API

This page describes the BabyBench API for its use in the competition. Details about MIMo, MuJoCo, and Gymnasium are not provided here but can be found in their corresponding documentations.

Configuration
Initialization
Scenes
1. Base
2. Crib
3. Cubes
Environments
Sensory observations
Actuation models
Evaluation
1. Training
2. Learned behavior
File structure

Configuration

The list of parameters that can be defined in the configuration files is the following:

save_dir (float): The folder where the training logs will be saved. Defaults: results/test_installation.
behavior (float): The behavior to train. Default: none. Options: none, self_touch, hand_regard.
scene (float): The scene to use in the environment. Default: base. Options: base, crib, cubes.
max_episode_steps (int): The maximum number of steps per episode. Default: 1000.
frame_skip (int): The number of physics steps to perform between actions. Default: 1.
render_size (int): The size of the rendered images. Default: 480.
save_logs_every (int): The number of episodes between saving the training logs. Default: 1000.
proprio_velocity (bool): Whether to use the joint velocity in the proprioceptive observation. Default: True.
proprio_torque (bool): Whether to use the joint torques in the proprioceptive observation. Default: True.
proprio_limits (bool): Whether to use the joint limits in the proprioceptive observation. Default: True.
proprio_actuation (bool): Whether to use the joint actuation in the proprioceptive observation. Default: True.
vestibular_active (bool): Whether to use the vestibular module. Default: True.
vision_active (bool): Whether to use the vision module. Default: True.
vision_resolution (int): The resolution of the vision. Default: 64.
touch_active (bool): Whether to use the touch module. Default: True.
touch_scale (float): The scale factor for the touch sensors. Default: 1.
touch_function (str): The activation function to use for the touch sensors. Default: force_vector.
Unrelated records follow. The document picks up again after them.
At the ML-r²SCAN+D3 level, glassy As₂₁S₅₁Si₂₈ (remark: a learned potential made the glass) shows an energy of formation of -0.41 eV per atom.
At the ML-r²SCAN+D3 level, glassy S₃₄Sb₁₄Si₅₂ (remark: a learned potential made the glass) shows an energy of formation of -0.25 eV per atom.
At the ML-r²SCAN+D3 level, glassy As₄₅S₄₄Sb₁₁ (remark: a learned potential made the glass) shows an energy of formation of -0.04 eV per atom.
According to ML-r²SCAN+D3, glassy Ge₁₇Sb₂₆Se₁₀Te₄₇ (remark: a learned potential made the glass) has an energy of formation of -0.01 eV per atom.
At the ML-r²SCAN+D3 level, amorphous Si11Ge6Se45Te38 (remark: a learned potential made the glass) shows an energy of formation of -0.09 eV per atom.
According to ML-DFT (r2SCAN), glassy Ge₀.₉₆Al₀.₀₄O₁.₉₈ (remark: a learned potential made the glass) has an energy of formation of -2.13 eV per atom.
According to ML-DFT (r2SCAN), glassy SiO₂-Sc₂O₃ (32.5 mol% Sc₂O₃, balance SiO₂) (remark: a learned potential made the glass) has an energy of formation of -3.26 eV per atom.
At the ML-r²SCAN+D3 level, amorphous As19Ge12Mg5S64 (remark: a learned potential made the glass) shows an energy of formation of -0.24 eV per atom.
According to ML-DFT (r2SCAN), glassy La₂O₃-doped MgO (22 mol% La₂O₃) (remark: a learned potential made the glass) has an energy of formation of -3.02 eV per atom.
At the ML-r²SCAN+D3 level, glassy Ga₁₆Ge₃₄Se₅₀ (remark: a learned potential made the glass) shows an energy of formation of -0.25 eV per atom.
According to ML-DFT (r2SCAN), glassy Al₂O₃-SiO₂-Y₂O₃-Ta₂O₅ (34.4 mol% Al₂O₃, 13.3 mol% Y₂O₃ and 8.6 mol% Ta₂O₅, balance SiO₂) (remark: a learned potential made the glass) has an energy of formation of -3.16 eV per atom.
According to ML-DFT (r2SCAN), glassy Si₀.₉₁Al₀.₀₉OxNy (N/(N+O) = 0.09) (remark: a learned potential made the glass) has an energy of formation of -2.72 eV per atom.
According to ML-DFT (r2SCAN), amorphous Se52Mg48 oxide (remark: a learned potential made the glass) has an energy of formation of -2.12 eV per atom.
At the ML-DFT (r2SCAN) level, amorphous Al68Sb23Sr9 oxynitride with 12% N (remark: a learned potential made the glass) shows an energy of formation of -2.60 eV per atom.
At the ML-DFT (r2SCAN) level, glassy Zn₀.₅₇Mg₀.₃₄Y₀.₀₉OxNy (N/(N+O) = 0.17) (remark: a learned potential made the glass) shows an energy of formation of -1.90 eV per atom.
At the ML-DFT (r2SCAN) level, glassy SiO₂-Ta₂O₅-Sc₂O₃ (20.1 mol% Ta₂O₅ and 5.7 mol% Sc₂O₃, balance SiO₂) (remark: a learned potential made the glass) shows an energy of formation of -2.98 eV per atom.
At the ML-r²SCAN+D3 level, amorphous Al22S78 (remark: a learned potential made the glass) shows an energy of formation of -0.46 eV per atom.
According to ML-r²SCAN+D3, glassy S₉Sb₂₉Se₆₂ (remark: a learned potential made the glass) has an energy of formation of -0.10 eV per atom.
According to ML-r²SCAN+D3, glassy Al₁₅As₃₆Ge₅Se₁₃Te₃₁ (remark: a learned potential made the glass) has an energy of formation of -0.14 eV per atom.
At the ML-r²SCAN+D3 level, glassy Sb₂₄Se₃₉Te₃₇ (remark: a learned potential made the glass) shows an energy of formation of -0.04 eV per atom.
According to ML-DFT (r2SCAN), glassy La₂O₃/Y₂O₃-doped SiO₂ (10.7 mol% La₂O₃ and 7.7 mol% Y₂O₃) (remark: a learned potential made the glass) has an energy of formation of -3.18 eV per atom.
At the ML-r²SCAN+D3 level, amorphous Sb14Ge19Si8Se59 (remark: a learned potential made the glass) shows an energy of formation of -0.21 eV per atom.
At the ML-DFT (r2SCAN) level, amorphous Al53Ta30Sr10Si7 oxide (remark: a learned potential made the glass) shows an energy of formation of -3.10 eV per atom.
At the ML-r²SCAN+D3 level, glassy Ge₅₅S₄₅ (remark: a learned potential made the glass) shows an energy of formation of -0.12 eV per atom.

Options: force_vector, force_vector_global, normal_force
touch_response (str): The spread response to use for the touch sensors. Default: nearest. Options: nearest, spread_linear.
touch_hands (bool): Whether to use the touch sensors of the hands. Default: True.
touch_fingers (bool): Whether to use the touch sensors of the fingers. Default: True.
touch_arms (bool): Whether to use the touch sensors of the arms. Default: True.
touch_feet (bool): Whether to use the touch sensors of the feet. Default: True.
touch_legs (bool): Whether to use the touch sensors of the legs. Default: True.
touch_body (bool): Whether to use the touch sensors of the body. Default: True.
touch_head (bool): Whether to use the touch sensors of the head. Default: True.
touch_eyes (bool): Whether to use the touch sensors of the eyes. Default: False.
actuation_model (str): The actuation model to use. Default: spring_damper. Options: spring_damper, muscle, positional.
act_hands (bool): Whether to use the actuation of the hands. Default: True.
act_fingers (bool): Whether to use the actuation of the fingers. Default: True.
act_arms (bool): Whether to use the actuation of the arms. Default: True.
act_feet (bool): Whether to use the actuation of the feet. Default: True.
act_legs (bool): Whether to use the actuation of the legs. Default: True.
act_body (bool): Whether to use the actuation of the body. Default: True.
act_head (bool): Whether to use the actuation of the head. Default: True.
act_eyes (bool): Whether to use the actuation of the eyes. Default: True.
lock_hands (bool): Whether to lock the position of the hands. Default: False.
lock_fingers (bool): Whether to lock the position of the fingers. Default: False.
lock_arms (bool): Whether to lock the position of the arms. Default: False.
lock_feet (bool): Whether to lock the position of the feet. Default: False.
lock_legs (bool): Whether to lock the position of the legs. Default: False.
lock_body (bool): Whether to lock the position of the body. Default: False.
lock_head (bool): Whether to lock the position of the head. Default: False.
lock_eyes (bool): Whether to lock the position of the eyes. Default: False.

Initialization

The environment initialization is handled by the make_env function in the babybench.utils module:

env = babybench.utils.make_env(config, training=True)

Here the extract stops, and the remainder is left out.